Decentralized Strategies for Backward Linear-Quadratic Mean Field Games and Teams

TL;DR

This paper introduces a novel class of linear-quadratic mean field games and teams involving weakly coupled backward stochastic differential equations, deriving explicit feedback strategies through Riccati equations and numerical simulations.

Contribution

It develops a new framework for mean field games with backward SDEs, providing explicit feedback strategies via Riccati equations and demonstrating the approach with numerical examples.

Findings

Derived a Hamiltonian system as a coupled FBSDE

Decoupled the system to obtain feedback strategies

Validated results with numerical simulation

Abstract

This paper studies a new class of linear-quadratic mean field games and teams problem, where the large-population system satisfies a class of $N$ weakly coupled linear backward stochastic differential equations (BSDEs), and $z_i$ (a part of solution of BSDE) enter the state equations and cost functionals.
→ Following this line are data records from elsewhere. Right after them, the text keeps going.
Computed values

With DFT (PBE), we obtain for In2GaAlO6 in Cm (+0.5% biaxial strain in the (100) plane) a volume of 12 Å³ per atom. Calculations on tetragonal BaSrHf2O6 in #123 (+2% uniaxial strain along [010]) with DFT (PBE) yield a volume of 15 Å³ per atom. Calculations on MnHgTe2 in P-4m2 with MACE-MPA-0 (machine-learned potential) (remark: not the ground state) yield a volume of 35 Å³ per atom. Experiment gives CoF2 (P42/mnm) a volume of 11.69 Å³/atom (diffraction). With r2SCAN+rVV10, we obtain for rutile-type CoF2 a volume of 11 Å³ per atom. Calculations on trigonal Cd2SSe in #156 (-1.5% uniaxial strain along [0001]) with DFT (PBEsol) yield a volume of 26 Å³ per atom. Calculations on cubic Ba2ZrTiO6 in #225 (+4.5% biaxial strain in the (001) plane) with rigid-ion Morse (force field) yield a volume of 14 Å³ per atom. Calculations on tetragonal GeSiO4 in #82 (+1% uniaxial strain along [001]) with PET-OMat-S (machine-learned potential) yield a volume of 16 Å³ per atom. With DFT (PBEsol), we obtain for monoclinic Ir2Ni6TaSi3 in #6 a volume of 12 Å³ per atom. With PET-MAD-S 1.6+D3(BJ) (machine-learned potential), we obtain for monoclinic InGa2Al2As5 in #8 a volume of 24 Å³ per atom. Calculations on trigonal Ga3B3N5As in #156 with PBE+D3(BJ) yield a volume of 10 Å³ per atom. Calculations on orthorhombic ZrNb5N6 in #65 (at 12 GPa) with r2SCAN meta-GGA yield a volume of 11 Å³ per atom. In the lab, unstrained ScAlO3 (Pnma) shows a volume of 9.30 Å³/atom (293 K, diffraction). Calculations on orthorhombic perovskite ScAlO3 (-3% uniaxial strain along [001]) with rigid-ion Morse (force field) yield a volume of 9 Å³ per atom.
DFT results

[HSE06] Pt2AgAu (P2/m), (001) plane strained biaxially by +2%, remaining dimensions unchanged: lowest Γ-point phonon frequency excluding acoustic modes (imaginary reported as negative) = 63.88 1/cm
[rigid-ion Morse (force field)] Ca2Sn3O8 (C2/m), uniaxial strain ∥ [010]: -2%: E(ε) − E(0) = 3.412 meV per atom, stress along the uniaxial loading direction (positive for tension) = -3.942 GPa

At the r²SCAN level, triclinic CuSn$_{12}$Si$_{16}$As$_{3}$ (space group P1) shows a density of 4.44 g/cc, an energy above the lowest-energy combination of other phases of 153 meV per atom and a cohesive energy (E$_{coh}$) of 3.82 eV atom⁻¹. At the HSE06 level, triclinic AuVP$_{2}$Se$_{6}$ (space group P1) shows a computed E$_{g}$ (direct) of 1.62 eV. According to the study of a defect (r2SCAN, against HSE06's band edges), O$_\text{i}$ in beta′-Mg$_{9}$Si$_{5}$ has a defect formation energy at mid-gap under the most favorable growth conditions of 1.51 eV and an interstitial E$_{f}$ at E$_{F}$ = E$_{g}$/2 (elemental chemical potential) of -4.13 eV. According to PBEsol, hexagonal BaAg$_{5}$ (space group P6/mmm) has a magnetic moment per atom of 0.00 μ_B/atom. At the HSEsol level, monoclinic HgCd$_{16}$Zn$_{7}$Se$_{16}$S$_{8}$ (space group Pm) shows an average volume per atom of 25.0 Å³/atom. At the r2SCAN+rVV10 level, orthorhombic Mg$_{2}$CdSeS$_{2}$ (space group Cmc2$_{1}$) shows a density of 3.45 g/cc, an energy above the lowest-energy combination of other phases of 59 meV per atom and a cohesive energy (E$_{coh}$) of 3.62 eV atom⁻¹. At the r2SCAN+rVV10 level, CsBiMgSe3 (space group Cmcm) shows a density of 5.22 g/cc, an energy above the lowest-energy combination of other phases of 21 meV per atom and a cohesive energy (E$_{coh}$) of 3.29 eV atom⁻¹. At the r2SCAN, against HSE06's band edges level, Sr$_\text{Ga}$ in monoclinic ordered Ga$_{0.125}$Al$_{0.875}$N (space group Cm) shows an acceptor ionization energy of 1.72 eV, a deepest defect level measured from the nearest band edge of 1.72 eV, a defect luminescence band maximum of 2.77 eV and a classical capture barrier of 2.63 eV. At the the study of adsorption in HSE06+D4 (starting from r2SCAN+rVV10's structures) level, a (20$\bar{1}$)-oriented surface of monoclinic GeSi$_{2}$Se$_{6}$ (space group C2/c) shows a HSE06-D4 adsorption energy of CO of -0.31 eV. At the the study of a defect in HSE06 (with r2SCAN's lattice and size correction) level, Ga$_\text{Ca}$ in burnt lime shows an E$_{C}$ − E$_{D}$ (HSE06) of 1.48 eV, a HSE06 acceptor ionisation energy of the defect, measured from the top of the valence band of 3.83 eV and a distance of the deepest charge transition level from the closer band edge, calculated with HSE06 of 1.48 eV. According to r²SCAN, Mn5Pd10In4Sb (space group R-3m) has an average volume per atom of 16.3 Å³/atom. At the r2SCAN+rVV10 level, rhombohedral Ta$_{6}$Nb (space group R$\bar{3}$) shows an average volume per atom of 17.9 Å³/atom.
Within r2SCAN, B2O3 (C2) is found to have a formation energy per atom of -2.51 eV/atom. As measured, B2O3 (amorphous) has a formation enthalpy of -297.6 kcal/mol (298 K, glass).

orthorhombic LiHS (Fdd2, orthorhombic) was studied in r2SCAN, where its theoretical band gap equals 4.37 eV.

DFT results

* SnMgRb<sub>2</sub>S<sub>4</sub> (I-4): r²SCAN+rVV10 field gradient Vzz (Mg) 1.93 ×10²¹ V/m², field gradient's asymmetry (Mg) 0.00, quadrupole coupling size (Mg) 9.27 MHz, highest NQR line (Mg) 2.78 MHz, field gradient Vzz (Sn) 5.87 ×10²¹ V/m², field gradient's asymmetry (Sn) 0.00
* InZnLaS<sub>3</sub> (Pnma): DFT (r2SCAN) field gradient Vzz (La) 5.91 ×10²¹ V/m², field gradient's asymmetry (La) 1, quadrupole coupling size (La) 29.4 MHz, highest NQR line (La) 5.63 MHz, field gradient Vzz (Zn) -4.35 ×10²¹ V/m², field gradient's asymmetry (Zn) 0.79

{"formula": "La6CoO12", "sg": "R-3", "xc": "SevenNet-l3i5 (machine-learned potential)", "remark": "without LO-TO splitting", "maximum zone-center phonon frequency (no LO-TO splitting) [1/cm]": 512}
{"formula": "Mg2Zn3S3Te2", "sg": "R3m", "case": "+2% strain along [1-100], no Poisson relaxation", "xc": "r²SCAN", "remark": "without LO-TO splitting", "maximum zone-center phonon frequency (no LO-TO splitting) [1/cm]": 360}
{"formula": "AuBiS2", "sg": "R-3m", "case": "+0.75% biaxial strain in the (0001) plane", "xc": "HSE", "remark": "without LO-TO splitting", "maximum zone-center phonon frequency (no LO-TO splitting) [1/cm]": 387}
{"formula": "TaMoS3Te", "sg": "P3m1", "case": "-2% biaxial strain in the (0001) plane", "xc": "r2SCAN+D3(BJ)", "remark": "without LO-TO splitting", "maximum zone-center phonon frequency (no LO-TO splitting) [1/cm]": 457}
{"formula": "Y2In2AlN5", "sg": "R-3m", "xc": "HSE", "remark": "without LO-TO splitting", "maximum zone-center phonon frequency (no LO-TO splitting) [1/cm]": 660}
{"formula": "CdSiGeO5", "sg": "C2/c", "xc": "HSE", "remark": "without LO-TO splitting", "maximum zone-center phonon frequency (no LO-TO splitting) [1/cm]": 932}
{"formula": "ZrMoNiSi3", "sg": "Amm2", "xc": "GGA-PBEsol", "remark": "without LO-TO splitting", "maximum zone-center phonon frequency (no LO-TO splitting) [1/cm]": 389}
{"formula": "Sc2PbTiO6", "sg": "R3", "xc": "MACE-MPA-0 (machine-learned potential)", "remark": "without LO-TO splitting", "maximum zone-center phonon frequency (no LO-TO splitting) [1/cm]": 619}
{"formula": "Al6TeO12", "sg": "R-3", "xc": "SevenNet-l3i5 (machine-learned potential)", "remark": "without LO-TO splitting", "maximum zone-center phonon frequency (no LO-TO splitting) [1/cm]": 784}
{"formula": "Al5N3O3", "sg": "Pmm2", "xc": "SOGGA", "remark": "without LO-TO splitting", "maximum zone-center phonon frequency (no LO-TO splitting) [1/cm]": 1001}
{"formula": "HfNbAsP", "sg": "P-6m2", "xc": "MACE-MPA-0 (machine-learned potential)", "remark": "without LO-TO splitting", "maximum zone-center phonon frequency (no LO-TO splitting) [1/cm]": 356}
{"formula": "Y2PdAg", "sg": "Fm-3m", "xc": "GGA-PBEsol", "remark": "without LO-TO splitting", "maximum zone-center phonon frequency (no LO-TO splitting) [1/cm]": 163}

By virtue of stochastic maximum principle and optimal filter technique, we obtain a Hamiltonian system first, which is a fully coupled forward-backward stochastic differential equation (FBSDE). Decoupling the Hamiltonian system, we derive a feedback form optimal strategy by introducing Riccati equations, stochastic differential equation (SDE) and BSDE. Finally, we provide a numerical example to simulate our results.